Daily Market Review 07/23/10

The Equity markets showed continued strength as positive earnings and solid European economic data continued to drive the US markets.  The S&P 500 Index moved up 9 points to reclaim the 1100 level.Europe Faces Stress Test

The European bank stress tests are the major event of the week and  lots of headlines came out about the stress test results.  Committee of European Banking Supervisors (CEBS) that ran the tests said that of 91 banks tested, seven failed.  Every German bank passed except the one real estate entity singled out by rumors this past week, even the Landesbanken all passed.  All four French banks that were tested passed.  All four Portuguese banks that were tested passed.  All five Italian banks passed.  Five Spanish cajas failed, while all of its commercial banks passed.  One Greek bank failed.  Results so far have come in pretty much as leaked.  Tier 1 capital estimates for all the banks were released, showing what would happen under alternative scenarios.  CEBS said that the 7 banks that failed had an overall Tier 1 capital shortfall of EUR3.5 bln, and that it assumed EUR67.2 bln of losses under the “sovereign shock” scenario.  These assumptions are incredibly low and suggest that the stress tests really weren’t that stressful.  Calculating the impact of various scenarios haircuts is made even more troublesome if banking books are not included in the exercise.  Failure of the stress test does not mean the bank is insolvent, but simply means that its capital cushion falls short of what is considered prudent under the stress scenarios.  Market contacts suggest that a number as high as USD100 bln for need to raise capital would be acceptable to the markets. Anything too low and markets will question the stress assumptions, while anything too high and concerns about the banking sector will pick up again.  Overall, the transparency on the stress test is solid to the extent that any analyst can go to the ECB’s web site and run their own stress test using their own assumptions on any European bank.  This is a major step, and although a trader might not agree with the assumptions made by the banks and regulators, the calculations for the stress test are easily available.

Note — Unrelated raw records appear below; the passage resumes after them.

Q: What does DFT (r2SCAN) give for VSi [Fm-3m]?
A: The elastic stiffness c44 is 0.90 GPa and the Poisson's ratio (Voigt–Reuss–Hill average) is 0.414.

Task: estimate the DFT-LDA result for fcc Ti.
Answer: elastic stiffness c44 55.43 GPa

Task: estimate the SevenNet-l3i5 (machine-learned potential) result for Zr6BiSb [P-6m2].
Answer: elastic stiffness c44 11.27 GPa

Task: estimate the revPBE result for Au [Fm-3m].
Answer: elastic stiffness c44 23.34 GPa, Poisson's ratio (Voigt–Reuss–Hill average) 0.437, longitudinal wave speed cL in a polycrystal 2.883 km/s, aggregate shear-wave velocity VS 0.964 km/s and Debye temperature from elastic constants 123.8 K
In the lab, it shows a C44 of 42 GPa (cubic, single crystal, 296.5 K), a Poisson's ratio of 0.4269 (cubic, 298 K), a longitudinal speed of sound of 3240 m/s, or 3.24 km/s (293 K, hard drawn), a transverse speed of sound of 1200 m/s, or 1.2 km/s (293 K, hard-drawn) and a Debye temperature of 165 K (low-temperature value).

Q: What does Stillinger-Weber (force field) give for Hg6SSe3Te2 [P3m1]?
A: The elastic stiffness c44 is 15.82 GPa, the Poisson's ratio (Voigt–Reuss–Hill average) is 0.347, the longitudinal wave speed cL in a polycrystal is 2.956 km/s, the aggregate shear-wave velocity VS is 1.430 km/s and the Debye temperature from elastic constants is 155.2 K.

Q: What does PET-MAD-S 1.6 (machine-learned potential) give for SiGe [R-3m]?
A: The elastic stiffness c44 is 42.42 GPa.

Q: What does PBE+D3(BJ) give for GaTe [P63mc]?
A: The elastic stiffness c44 is 10.97 GPa.

Q: What does PET-OMat-S (machine-learned potential) give for SbFeNi2O6 [R3]?
A: The elastic stiffness c44 is 75.28 GPa.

In the UK, better than expected GDP number helped push the pound toward resistance.  Britain’s economy grew much more quickly than expected last quarter, underscoring the sturdiness of its recovery and easing fears that the euro zone’s debt problems and ambitious austerity measures at home could push the country back into recession.  In its preliminary estimate Friday, Britain’s Office for National Statistics said gross domestic product, a broad measure of the value of goods and services produced by the economy, rose 1.1% in the second quarter from the previous period, and expanded 1.6% between April and June from 2009′s second quarter. Economists had expected growth of roughly half that amount, 0.6%. Britain’s economy expanded 0.3% in the first quarter. Measured on a seasonally adjusted annual rate, as is the custom in the U.S., the U.K.’s GDP grew about 4.5% in the second quarter.  The initial GDP report showed Britain’s services sector growing 0.9, the fastest rate in three years. Services account for roughly 75% of Britain’s GDP. Manufacturing also grew healthily, while government spending contributed only 0.2 percentage point to the growth rate last quarter.